Kamloops Film Festival in review: Angry Indian Goddesses

Each year, The Omega reviews the films presented at the Kamloops Film Festival. The festival came to a close on March 11.

Angry Indian Goddesses is directed and written by Pan Nalin, the film coins itself as being India’s first female buddy movie. The film follows seven women as they return home to Goa for their friend Freida’s (Sarah-Jane Dias) upcoming wedding. This surprise announcement strikes the need for an impromptu bachelorette party.

The seven women in this film come together as old friends from college. The group is diverse and seems to capture the modern society of India in a nutshell. Freida is a well-established photographer who is extremely independent and strong-willed. Su (Sandhya Mridul) is a working mom who is a businesswoman. Nargis (Tannishtha Chatterjee) is an activist, Joanna (Amrit Maghera) is an aspiring Bollywood actress, Pammy (Pavleen Gujral) is a housewife who at times appears more like a trophy wife, Mad (Anushka Manchanda) is a singer in Bollywood and Lakshmi (Rajshri Deshpande) is the house servant. Although these women encompass different aspects of the society, they refuse to be defined by a title.

The film tries very hard to get rid of stereotypes regarding women in living India, while the women in this film are tired of trying to fit into the traditional women/wife image. Angry Indian Goddesses touches on these misogynistic ideas that women are forced to deal with. All of the women portrayed in this film are strong, independent and ready to fight the oppression that so many others face.

The portrayal of this important message of equality is what Angry Indian Goddesses does best.

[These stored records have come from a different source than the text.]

Within r²SCAN+rVV10, MnN2Cl2 (C2/m) is found to have a volume of 21.4 Å³ per atom.
Rh3PdSb2 (Pmc2_1) was studied in r²SCAN, where its states at the Fermi level equals 0.29 per eV per atom.
BaPaNbO6 (P-31c) was studied in r²SCAN, where its quadrupole coupling size (O) equals 0.631 MHz and its highest NQR line (O) equals 0.172 MHz.
FeP2O7 (C2/m) was studied in r²SCAN+U, where its distance to the next valence band of its spin equals 0.03 eV.
SrLaMgZn (F-43m) was studied in r²SCAN, where its permittivity at 633 nm (ε1) equals -7.3 and its permittivity at 633 nm (ε2) equals 20.
LiPdO2 (P-1) was studied in r²SCAN, where its electron density of states mass equals 4.2 m_e, its effective density of conduction states at 300 K equals 2.1e+20 per cm³, its distance to the next conduction band equals 0.63 eV, its hole mass equals 1.6 m_e, its hole density of states mass equals 2.2 m_e and its effective density of valence states at 300 K equals 8.3e+19 per cm³.
CsCrOsO6 (P312) was studied in r²SCAN, where its Curie Weiss temperature equals -308 K.
EuCO2Cl (C2/m) was studied in r²SCAN, where its magnetisation equals 1.05 T.
KCeAuSe3 (Cmcm) was studied in r²SCAN+rVV10, where its electron density of states mass equals 33 m_e, its effective density of conduction states at 300 K equals 4.8e+21 per cm³, its distance to the next conduction band equals 0.00 eV, its hole mass equals 1.3 m_e, its hole density of states mass equals 3.0 m_e and its effective density of valence states at 300 K equals 1.3e+20 per cm³.
Within r²SCAN, K2CdNp3O12 (C2/m) is found to have a volume of 18.6 Å³ per atom.
Within r²SCAN, Y2NiGa3 (Pmm2) is found to have a permittivity at 633 nm (ε1) of -7.1 and a permittivity at 633 nm (ε2) of 15.
Within r²SCAN, CaZnGeO4 (Cmcm) is found to have a bulk modulus of 120 GPa.
KLiTmF5 (P2_1/c) was studied in r²SCAN shifted to the HSE06 gap (remark: 4f levels left out), where its onset of direct absorption at 1 per μm equals 9.64 eV, its calculated onset above band gap equals 0.07 eV, its onset of direct absorption at 10 per μm equals 10.58 eV, its direct absorption at 589 nm equals 0.00 per μm and its efficiency of an ideal solar cell 0.5 μm thick by direct absorption equals 0.0 %.
LiIrB (Fddd) was studied in r²SCAN, where its interband ε2 (3 eV) equals 16 and its interband ε2 (5 eV) equals 7.3.
Ca2SnSb4 (P-4m2) was studied in r²SCAN+rVV10, where its states at the Fermi level per eV per atom of its element (Ca 3d) equals 0.27, its states at the Fermi level per eV per atom of its element (Sn 5s) equals 0.20, its states at the Fermi level per eV per atom of its element (Sn 5p) equals 0.048, its states at the Fermi level per eV per atom of its element (Sb 5s) equals 0.013 and its states at the Fermi level per eV per atom of its element (Sb 5p) equals 0.31.
Ruddlesden-Popper dibarium stannate (I4/mmm) was studied in r²SCAN+SOC, where its valence spin splitting equals 0.00 meV, its valence spin splitting coefficient α equals 0.00 eV Å, its conduction spin splitting equals 0.00 meV and its conduction spin splitting coefficient α equals 0.00 eV Å.
Pd8Au2Al (C2/m) was studied in r²SCAN, where its interband ε2 (3 eV) equals 11 and its interband ε2 (5 eV) equals 5.1.
Within r²SCAN+U, BaNiPdO4 (Imma) is found to have a quadrupole coupling size (Ni) of 28.2 MHz and a highest NQR line (Ni) of 14.1 MHz.
Na5UO5 (C2/m) was studied in r²SCAN+U, where its mean Bader basin volume (Na) equals 8.9 Å³, its mean Bader basin volume (U) equals 15.8 Å³ and its mean Bader basin volume (O) equals 18.5 Å³.
Within r²SCAN, silicon dioxide (P1) is found to have a mean Bader charge (Si) of 3.37 e and a mean Bader charge (O) of -1.68 e.
Within r²SCAN+rVV10, ZrTa2Te6 (C2/m) is found to have an elastic constant (C11) of 40.0 GPa, an elastic constant (C12) of 18.3 GPa, an elastic constant (C13) of 16.8 GPa, an elastic constant (C22) of 93.9 GPa, an elastic constant (C23) of 13.9 GPa and an elastic constant (C33) of 83.3 GPa.
Fe4O5F3 (P1) was studied in r²SCAN+U, where its effective density of valence states at 300 K equals 4.7e+20 per cm³, its distance to the next valence band of its spin equals 0.24 eV and its distance to the valence top of the other spin equals 0.13 eV.
Within r²SCAN+U+rVV10, Rb2TlMn2Cl7 (I4/mmm) is found to have a net moment of 0.00 μB per atom.
Within r²SCAN, TiMo3As4 (Pm) is found to have a bulk modulus of 159 GPa.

Calculated properties

optB88-vdW predicts that a (010) slab of orthorhombic Nb₃CN₂ (space group Immm) (4.4 Å film) (remark: doubtful: it includes the strain energy of another functional's geometry) has a specific surface energy of 1.53 J/m2.
r2SCAN predicts that a (010) slab of orthorhombic pentalithium aluminate (Li₅AlO₄) (space group Pmmn) (6.4 Å film) has a mean nearest-neighbor separation of 1.809 Å, a slab thickness between the outermost nuclei of 5.971 Å and a min. internuclear distance of 1.739 Å.
PBE+D3(BJ) predicts that Sn2PtS4Se2 (space group P3m1) has a stiffness matrix element C33 of 29.97 GPa and a stiffness matrix element C44 of 14.34 GPa.
PET-OMat-S (machine-learned potential) predicts that cubic intermetallic Ta₆SnPb (space group Pm-3) has a V/N of 19.1 Å³ per atom.
PBEsol predicts that a (110) slab of B2 caesium hydride (10.9 Å film) has an E_vac − E_CBM of 0.73 eV.
PBE gives cubic AlGa₃P₄ (aluminum gallium phosphide) (space group P-43m) an ε_s of 12.2.
PBE predicts that a (001) slab of rutile-type iridium(IV) oxide (6.3 Å film) (remark: doubtful: it includes the strain energy of another functional's geometry) has a specific surface energy of 2.24 J/m2.
PBEsol predicts that the (100) surface of BiSbSe3 (space group Pnma) (5.8 Å film) has a specific surface energy of 0.12 J/m2.
PBEsol predicts that a sheet of Zr4S4TeSe3 has an E_vac − E_CBM of 5.23 eV.
rev-vdW-DF2 predicts that alpha-molybdenum(IV) telluride has a unit-cell parameter a of 3.534 Å, a c of 14.06 Å, a D_calc of 7.667 g/cm3, a mean nearest-neighbor separation of 2.731 Å and an average interlayer spacing of 7.032 Å. Experiment gives MoTe2 (P63/mmc) a = 3.52, c = 13.97 Å (hexagonal) and a density of 7.7 g/cm³ (hexagonal, 298 K).
LDA gives a Ga_Se⁰ center (site 3 of 4) in trigonal InGa₃Se₄ (indium gallium selenide) (space group P3m1) (32-atom cell) (remark: doubtful: the moment doesn't fit the electron count, so bands are partly filled on this k-mesh) a net magnetic moment of the simulation cell (spin only) of 0.557 μB and a maximum atom-resolved spin moment of 0.188 μB.
LDA predicts that cubic cadmium(II) telluride (space group F-43m) has a V/N of 33.1 Å³ per atom. Measurements on it find a volume of 34.01 Å³/atom (diffraction).
vdW-DF-cx gives a Mg_Mn center in full-Heusler Ni₂MnSn (25% Mg) an electronic DOS in a window of about ±0.4 eV centered on the Fermi energy of 0.598 states/eV per atom, a spin polarization ratio near the Fermi energy of -17.79 %, a net magnetic moment of the simulation cell (spin only) of 11.71 μB and a maximum atom-resolved spin moment of 3.375 μB.
PET-OMat-S (machine-learned potential) gives the (010) surface of TiNb2N3 (space group Cmcm) (15.3 Å film) a specific surface energy of 1.77 J/m2.
PBE predicts that a Zr_Ta center in monoclinic lutetium orthotantalate (LuTaO₄) (space group P2/c) (1 in 4) has a unit-cell parameter a of 5.046 Å, a b-axis length of 5.760 Å, a c of 5.285 Å, a mean distance between the dopant and its 6 nearest neighbours of 2.121 Å and a per-atom volume change ΔV/V_0 of 1.645 %.
r2SCAN gives a (0001) slab of hexagonal germanium(IV) oxide (11.4 Å film) a computed VBM–CBM gap of 4.37 eV. Experimentally, bulk GeO2 (hexagonal, quartz type, P3121) has a band gap of 6.6 eV.
PBE gives monoclinic YScSi₂O₇ (space group C2) an average distance between Sc and its 6 nearest neighbours of 2.136 Å and an average distance between Y and its 6 nearest neighbours of 2.293 Å.
r2SCAN+D3(BJ) predicts that an Al_Ga center in orthorhombic gallium mononitride (GaN) (space group Cmc2₁) (under +1.2% of biaxial strain in the (11-20) plane, 1 in 16) (remark: doubtful: it includes the strain energy of another functional's geometry) has a substitutional energy of -1.98 eV.
r2SCAN gives a neutral Sr vacancy in BaSrTi2O6 (space group R3m) (40-atom cell, from the pure elements) a ΔE_f of 9.74 eV.
PBE gives an Oᵢ⁰ center in trigonal InGaNAs (space group P3m1) (36-atom cell) a maximum displacement of a host atom from its unrelaxed position of 0.401 Å.
PBEsol gives a (10-10) slab of trigonal Ti₂NbN₃ (titanium niobium nitride) (space group P-3m1) (5.2 Å film) a work function φ of 4.14 eV.
PBEsol predicts that t-tellurium has a V/N of 31.7 Å³ per atom. Experiment gives it a volume of 33.94 Å³/atom (diffraction).
PBE gives a (100) slab of orthorhombic WMoGe₂Si₂ (space group Cmmm) (4.7 Å film) a computed VBM–CBM gap of 0.00 eV.
PBEsol gives a (010) slab of orthorhombic distrontium silicide (Sr₂Si) (space group Pnma) (10.2 Å film) a specific surface energy of 0.66 J/m2.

My main complaints coming out of this film was the pacing and its lack of focus. The film is fun at first, but drags on a bit when the fun leaves and anger takes its place. Yes, these women are rightfully angry about many things, but this film has way too many things going on at once. All of these things happening throughout the film make it lack focus, and at times hard to follow.
Overall, Angry Indian Goddesses was an okay film that didn’t take itself too seriously but had an important message to tell.